The story is told from three different stages in the timeline that weave together into a single narrative. Excellent stuff as always.

Adrian Tachikovsky did an author event at Waterstone's in Cambridge that I was delighted to be able to go to. It was a sell out. Only the large scale events put on by Toppings in Ely beat it in terms of numbers. Only when I got there (a little late), did I discover that the interviewer was Cat Webb (Claire North). Good to see her again of course.

As I was late arriving I sat right at the back and couldn't actually hear half of what Adrian was saying. But, by chance, I discovered later that the woman I was sitting next to, who clearly wasn't paying that much attention to the discussion as she clacked her knitting needles, was actually Mrs Tchaikovsky. I was a real treat to get to talk to her and learn that Adrian writes for hours a day. He doesn't drive so he writes on the train and wherever else he happens to be. He has 5 separate publishers, hence the enormous volume of his output.

The view of the event right from the back of the room. Seated at the front are Adrian Tchaikovsky and Claire North.

10. The List of Suspicious Things, Jennie Godfrey (Book Club, Kate)

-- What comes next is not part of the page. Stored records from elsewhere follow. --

Relaxed structures from a DFT study of bis(1-dimethylamino-2-propoxo)copper adsorbed on α-cristobalite SiO2(101) with 4.9 single silanols per nm²

They can include metastable forms and reference structures, such as a clean host or a free molecule. Learned potentials proposed many of the starting structures, and made any amorphous part.

A slab (C10CuH40N2O66Si32, net moment 1 μB), relaxed in r2SCAN+rVV10 with the first 40 atoms held:
151
Lattice="12.8567 0 0 -2.0524 12.6918 0 0 0 32" pbc="T T F"
H 7.08 2.814 5
H 3.353 5.987 5
H -0.375 9.16 5
H 8.755 12.333 5
H 1.73 0.184 5.474
H 10.859 3.357 5.474
H 7.132 6.53 5.474
H 3.405 9.703 5.474
O 5.86 1.102 6.332
O 2.133 4.275 6.332
O 11.262 7.448 6.332
O 7.535 10.621 6.332
Si 6.589 2.542 6.355
Si 2.862 5.715 6.355
Si -0.866 8.888 6.355
Si 8.264 12.061 6.355
Si 2.254 0.294 6.843
O 9.267 0.518 6.773
Si 11.383 3.467 6.843
O 5.539 3.691 6.773
Si 7.656 6.64 6.843
O 1.812 6.864 6.773
Si 3.929 9.813 6.843
O 10.941 10.037 6.773
O 0 2.816 6.898
O 9.129 5.989 6.898
O 5.402 9.162 6.898
O 1.675 12.335 6.898
Si 5.232 0.017 7.345
O 2.383 1.84 7.29
Si 1.505 3.19 7.345
O 11.512 5.013 7.29
Si 10.634 6.363 7.345
O 7.785 8.186 7.29
Si 6.907 9.536 7.345
O 4.058 11.358 7.29
O 7.806 2.577 7.414
O 4.078 5.75 7.414
O 0.351 8.923 7.414
O 9.48 12.096 7.414
Si 9.109 1.719 7.849
Si 10.776 11.238 7.848
O 10.406 2.679 7.864
Si 5.377 4.894 7.855
O 6.682 5.845 7.864
Si 1.648 8.065 7.852
O 2.953 9.018 7.864
O -0.774 12.189 7.864
O 1.534 3.851 8.81
O 10.627 6.988 8.836
O 6.983 10.164 8.818
O 5.239 0.623 8.851
O 8.948 1.129 9.345
O 1.433 7.493 9.347
O 10.545 10.668 9.338
O 5.184 4.35 9.367
O 0.115 2.148 10.21
Si 0.87 3.582 10.247
O 5.481 8.528 10.239
Si 6.292 9.93 10.245
Si 4.63 0.395 10.331
O 9.197 5.361 10.326
Si 9.991 6.775 10.302
O 1.772 11.686 10.357
O 5.273 11.158 10.49
O -0.174 4.764 10.591
O 3.646 1.617 10.711
O 8.991 7.99 10.659
Si 9.435 1.344 10.873
Si 5.656 4.559 10.903
Si 1.936 7.675 10.875
Si 11.085 10.858 10.85
O 3.417 7.058 11.047
O -0.319 10.179 10.989
O 10.913 0.759 11.146
O 7.116 3.908 11.137
O -1.611 12.422 11.233
O 9.5 2.909 11.254
O 5.789 6.117 11.316
O 2.051 9.229 11.3
O 5.811 0.365 11.448
Si 12.472 1.111 11.358
O 2.033 3.614 11.361
Si 8.661 4.281 11.41
O 11.179 6.775 11.4
Si 4.94 7.49 11.366
O 7.43 9.955 11.39
Si 1.187 10.596 11.406
Si -0.373 5.887 11.745
Si 5.102 12.184 11.727
O 8.398 0.537 11.821
Si 3.344 2.776 11.809
O 0.914 6.863 11.833
Si 8.772 9.135 11.794
O 10.041 10.132 11.846
O 4.606 3.794 11.865
O -0.132 1.798 12.819
O 5.157 8.15 12.839
O 8.808 4.856 12.923
H 5.034 9.108 12.929
O 1.205 11.121 12.925
H 0.798 1.827 13.101
O 4.976 11.284 13.057
O 2.93 2.179 13.245
H -0.413 4.234 13.244
H 9.69 5.134 13.2
O -0.693 5.153 13.165
H 6.274 2.298 13.258
O 8.601 8.508 13.277
H 1.62 11.908 13.333
H 7.758 8.076 13.449
H 3.439 1.503 13.79
H 8.281 1.45 13.938
H 5.381 11.537 13.965
H 7.814 12.311 14.056
C 6.172 2.725 14.254
H 6.73 3.668 14.289
H 3.066 9.697 14.409
H 5.12 2.913 14.453
H -0.563 12.307 14.479
O 4.055 0.374 14.709
C 8.142 1.536 15.016
H 1.115 10.56 15.123
C 7.873 12.475 15.135
N 6.697 1.775 15.246
Cu 3.781 12.618 15.227
H 10.695 0.536 15.322
H 1.514 1.178 15.321
C 1.738 0.116 15.418
H 8.727 2.396 15.366
O 5.541 11.937 15.418
H 4.464 9.637 15.508
C 3.378 9.695 15.452
H 8.177 11.54 15.606
C 8.574 0.228 15.671
C 1.153 12.602 15.751
H 2.938 8.828 15.959
C 1.466 11.126 15.985
N 2.935 10.945 16.09
H -0.948 12.395 16.206
C 6.453 2.289 16.602
H 3.435 0.471 16.675
H 6.934 3.267 16.734
H 8.658 0.374 16.762
H 5.379 2.4 16.755
H 0.971 10.741 16.884
H 6.854 1.596 17.342
C 3.382 10.984 17.489
H 4.47 10.968 17.512
H 2.986 10.122 18.043
H 3.023 11.898 17.965

A slab (C10CuH40N2O66Si32, net moment 1 μB), relaxed in r2SCAN+rVV10 with the first 40 atoms held:
151
Lattice="12.8567 0 0 -2.0524 12.6918 0 0 0 32" pbc="T T F"
H 7.08 2.814 5
H 3.353 5.987 5
H -0.375 9.16 5
H 8.755 12.333 5
H 1.73 0.184 5.474
H 10.859 3.357 5.474
H 7.132 6.53 5.474
H 3.405 9.703 5.474
O 5.86 1.102 6.332
O 2.133 4.275 6.332
O 11.262 7.448 6.332
O 7.535 10.621 6.332
Si 6.589 2.542 6.355
Si 2.862 5.715 6.355
Si -0.866 8.888 6.355
Si 8.264 12.061 6.355
Si 2.254 0.294 6.843
O 9.267 0.518 6.773
Si 11.383 3.467 6.843
O 5.539 3.691 6.773
Si 7.656 6.64 6.843
O 1.812 6.864 6.773
Si 3.929 9.813 6.843
O 10.941 10.037 6.773
O 0 2.816 6.898
O 9.129 5.989 6.898
O 5.402 9.162 6.898
O 1.675 12.335 6.898
Si 5.232 0.017 7.345
O 2.383 1.84 7.29
Si 1.505 3.19 7.345
O 11.512 5.013 7.29
Si 10.634 6.363 7.345
O 7.785 8.186 7.29
Si 6.907 9.536 7.345
O 4.058 11.358 7.29
O 7.806 2.577 7.414
O 4.078 5.75 7.414
O 0.351 8.923 7.414
O 9.48 12.096 7.414
Si 10.781 11.235 7.85
Si 9.108 1.721 7.853
O 10.408 2.677 7.863
Si 5.376 4.891 7.851
O 6.68 5.845 7.865
Si 1.649 8.065 7.851
O 2.954 9.019 7.864
O -0.777 12.196 7.864
O 5.276 0.667 8.817
O 1.495 3.85 8.819
O 10.662 6.994 8.823
O 6.903 10.174 8.833
O 5.172 4.301 9.342
O 1.445 7.498 9.348
O 10.609 10.619 9.334
O 8.944 1.167 9.363
O 1.757 11.698 10.22
Si 4.605 0.417 10.254
O 0.054 2.228 10.281
Si 0.843 3.644 10.277
O 9.198 5.385 10.316
Si 9.998 6.789 10.271
O 5.506 8.529 10.312
Si 6.271 9.956 10.303
O 3.573 1.624 10.565
O -0.149 4.859 10.646
O 8.989 8.016 10.556
O 5.264 11.165 10.668
Si 9.408 1.4 10.898
Si 5.669 4.507 10.869
Si 1.959 7.712 10.87
Si 11.091 10.868 10.861
O 7.136 3.88 11.097
O 3.418 7.059 11.067
O -0.291 10.273 11.14
O -1.653 12.449 11.148
O 10.871 0.772 11.182
O 5.788 6.071 11.243
O 2.101 9.28 11.235
O 9.525 2.961 11.295
O 5.75 0.437 11.392
Si 12.433 1.125 11.37
O 2.043 3.644 11.363
Si 8.66 4.327 11.423
O 11.165 6.847 11.385
Si 4.948 7.449 11.387
O 7.458 9.973 11.407
Si 1.26 10.65 11.358
Si 3.336 2.746 11.705
Si 8.78 9.101 11.74
O 4.626 3.719 11.838
Si -0.37 6 11.786
O 10.04 10.117 11.837
Si 5.041 12.303 11.809
O 8.347 0.644 11.851
O 0.918 6.969 11.854
O 1.505 11.345 12.82
O -0.154 1.674 12.874
O 8.863 5.019 12.871
O 5.049 8.037 12.893
H 0.761 1.893 13.097
O 2.972 1.99 13.111
O 8.508 8.326 13.145
H 3.195 1.051 13.151
H 8.725 7.384 13.168
H 5.901 8.372 13.192
H 2.407 11.26 13.163
O -0.613 5.356 13.254
O 4.791 11.653 13.253
H 11.314 5.173 13.433
H 8.455 4.555 13.686
H 6.193 5.581 13.74
H 7.502 11.071 13.718
H 10.605 2.923 13.76
H 10.413 0.641 13.956
H 5.291 12.061 14.041
H 5.277 0.976 14.074
H 5.367 3.275 14.184
C 10.744 3.014 14.834
C 6.326 5.701 14.816
C 7.557 10.945 14.8
O 7.872 3.839 14.934
C 10.398 0.608 15.047
H 11.815 2.936 15.048
H 7.123 6.428 14.982
H 6.801 10.216 15.098
H 8.539 10.54 15.052
O 8.075 0.082 15.216
C 5.197 0.951 15.16
Cu 7.991 1.97 15.217
H 10.362 3.975 15.175
H 5.401 6.11 15.226
C 5.563 3.359 15.254
H 11.412 0.366 15.394
H 4.147 1.073 15.452
N 9.997 1.952 15.517
C 6.678 4.375 15.462
C 7.313 12.272 15.494
H 3.525 12.688 15.516
N 6.014 2.03 15.725
H 4.629 3.646 15.757
H 6.808 4.55 16.546
H 7.411 12.111 16.582
C 10.172 2.096 16.97
C 5.992 1.933 17.192
H 11.231 1.993 17.24
H 9.825 3.086 17.268
H 6.396 0.964 17.483
H 9.597 1.338 17.498
H 4.965 2.026 17.568
H 6.6 2.723 17.631

A slab (C10CuH40N2O66Si32, net moment 1 μB), relaxed in r2SCAN+rVV10 with the first 40 atoms held:
151
Lattice="12.8567 0 0 -2.0524 12.6918 0 0 0 32" pbc="T T F"
H 7.08 2.814 5
H 3.353 5.987 5
H -0.375 9.16 5
H 8.755 12.333 5
H 1.73 0.184 5.474
H 10.859 3.357 5.474
H 7.132 6.53 5.474
H 3.405 9.703 5.474
O 5.86 1.102 6.332
O 2.133 4.275 6.332
O 11.262 7.448 6.332
O 7.535 10.621 6.332
Si 6.589 2.542 6.355
Si 2.862 5.715 6.355
Si -0.866 8.888 6.355
Si 8.264 12.061 6.355
Si 2.254 0.294 6.843
O 9.267 0.518 6.773
Si 11.383 3.467 6.843
O 5.539 3.691 6.773
Si 7.656 6.64 6.843
O 1.812 6.864 6.773
Si 3.929 9.813 6.843
O 10.941 10.037 6.773
O 0 2.816 6.898
O 9.129 5.989 6.898
O 5.402 9.162 6.898
O 1.675 12.335 6.898
Si 5.232 0.017 7.345
O 2.383 1.84 7.29
Si 1.505 3.19 7.345
O 11.512 5.013 7.29
Si 10.634 6.363 7.345
O 7.785 8.186 7.29
Si 6.907 9.536 7.345
O 4.058 11.358 7.29
O 7.806 2.577 7.414
O 4.078 5.75 7.414
O 0.351 8.923 7.414
O 9.48 12.096 7.414
Si 9.108 1.718 7.848
Si 10.774 11.239 7.845
O 10.406 2.678 7.864
Si 5.376 4.893 7.858
O 6.682 5.844 7.864
Si 1.649 8.068 7.857
O 2.955 9.017 7.864
O -0.773 12.187 7.866
O 5.286 0.632 8.838
O 1.542 3.826 8.825
O 10.631 6.988 8.836
O 6.961 10.163 8.821
O 8.941 1.124 9.34
O 10.515 10.675 9.333
O 5.174 4.352 9.369
O 1.436 7.538 9.37
O 0.081 2.132 10.206
O 1.778 11.655 10.246
Si 4.638 0.37 10.29
Si 0.877 3.544 10.261
O 9.19 5.346 10.3
Si 9.989 6.758 10.298
O 5.505 8.497 10.257
Si 6.29 9.915 10.258
O 5.255 11.122 10.534
O 3.626 1.582 10.622
O -0.141 4.748 10.611
O 8.991 7.971 10.665
Si 11.063 10.854 10.841
Si 9.409 1.337 10.873
Si 5.635 4.532 10.912
Si 1.921 7.706 10.908
O -0.33 10.192 10.94
O 7.107 3.905 11.136
O 3.402 7.101 11.083
O 10.883 0.739 11.153
O -1.632 12.415 11.248
O 9.49 2.903 11.251
Si 1.17 10.63 11.347
O 5.776 0.336 11.444
Si 12.439 1.101 11.359
O 2.023 3.513 11.396
Si 8.654 4.278 11.396
O 5.739 6.083 11.359
O 11.173 6.739 11.4
Si 4.939 7.485 11.396
O 2.014 9.253 11.385
O 7.444 9.951 11.386
O 8.357 0.547 11.813
Si 3.356 2.676 11.793
Si -0.368 5.872 11.755
O 0.899 6.872 11.846
Si 8.772 9.118 11.798
O 10.05 10.106 11.848
Si 5.075 12.172 11.756
O 4.597 3.721 11.857
O -0.167 1.793 12.82
O 1.237 11.322 12.819
O 8.813 4.872 12.901
O 5.186 8.147 12.863
H 1.112 12.279 12.875
H 5.042 9.101 12.971
H 0.761 1.809 13.105
O 4.981 11.302 13.102
O 3.005 1.904 13.158
H -0.44 4.209 13.239
O -0.68 5.14 13.178
H 9.693 5.164 13.167
O 8.59 8.495 13.279
H 6.257 2.559 13.36
H 7.728 8.107 13.461
H 8.238 1.631 13.896
H 3.509 1.674 14.028
H 5.239 11.674 14.02
H 7.65 12.36 13.964
C 6.256 3.056 14.328
H 6.854 3.971 14.254
H 2.84 10.253 14.492
H 5.231 3.299 14.602
H 1.433 0.48 14.887
C 8.203 1.75 14.98
C 7.764 12.522 15.038
H 1.011 11.402 15.116
H 10.661 0.506 15.191
O 4.066 1.202 15.333
N 6.819 2.143 15.332
H 8.907 2.545 15.258
O 5.4 12.221 15.428
Cu 5.777 0.401 15.472
C 3.118 10.183 15.542
H 7.994 11.564 15.506
C 8.539 0.409 15.624
H 4.192 10.023 15.622
H 1.576 1.976 15.828
C 1.712 0.894 15.859
H 2.585 9.344 16.007
C 1.329 11.741 16.101
C 3.154 0.554 16.195
N 2.774 11.443 16.22
H 1.034 0.481 16.609
H 8.686 0.555 16.708
C 6.751 2.76 16.664
H 7.307 3.706 16.676
H 5.707 2.952 16.91
H 0.762 11.188 16.863
H 3.348 0.887 17.231
H 7.182 2.088 17.408
C 3.198 11.381 17.626
H 4.28 11.255 17.66
H 2.714 10.539 18.136
H 2.927 12.304 18.139

The free adsorbate (C10CuH24N2O2, net moment 1 μB), relaxed in r2SCAN+rVV10:
39
C10CuH24N2O2
Cu 0 0.002 0.005
O 1.728 -0.695 0.11
C 2.725 0.271 0.043
C 4.008 -0.314 -0.531
C 2.24 1.434 -0.823
N 0.866 1.804 -0.425
C 0.844 2.58 0.82
C 0.161 2.537 -1.479
H 2.963 0.667 1.052
H 3.819 -0.704 -1.534
H 4.806 0.431 -0.583
H 4.346 -1.139 0.096
H 2.189 1.086 -1.859
H 2.904 2.31 -0.779
H 1.345 3.548 0.683
H 1.351 2.028 1.609
H -0.194 2.741 1.107
H 0.166 1.946 -2.394
H -0.871 2.687 -1.166
H 0.646 3.504 -1.672
O -1.725 0.713 -0.031
C -2.703 -0.17 0.413
C -4.047 0.145 -0.227
C -2.278 -1.6 0.075
N -0.864 -1.796 0.458
C -0.247 -2.919 -0.251
C -0.706 -1.977 1.906
H -2.833 -0.098 1.512
H -4.343 1.164 0.023
H -4.83 -0.537 0.117
H -3.965 0.071 -1.314
H -2.916 -2.361 0.548
H -2.334 -1.722 -1.01
H 0.813 -2.944 -0.006
H -0.727 -3.867 0.027
H -0.352 -2.767 -1.325
H 0.358 -2.023 2.133
H -1.148 -1.134 2.434
H -1.196 -2.902 2.237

The List of Suspicious Things cover

Miv and Sharon are growing up in an un-named Yorkshire town when Margaret Thatcher has come to power and Peter Sutcliffe is Rippering his way through the county. We see the adult world mostly through Miv's eyes with occasional short chapters that show us others' points of view. The place of a woman being in the kitchen is a given in early 80s Yorkshire. The Pakistani-origin shopkeeper and his son deal with the pervasive racism, the librarian lives under the coercive control of her violent husband and we know that Miv's father is lying about something. An engaging and mostly heart-warming story (most people are actually good folks). A good choice for the book group.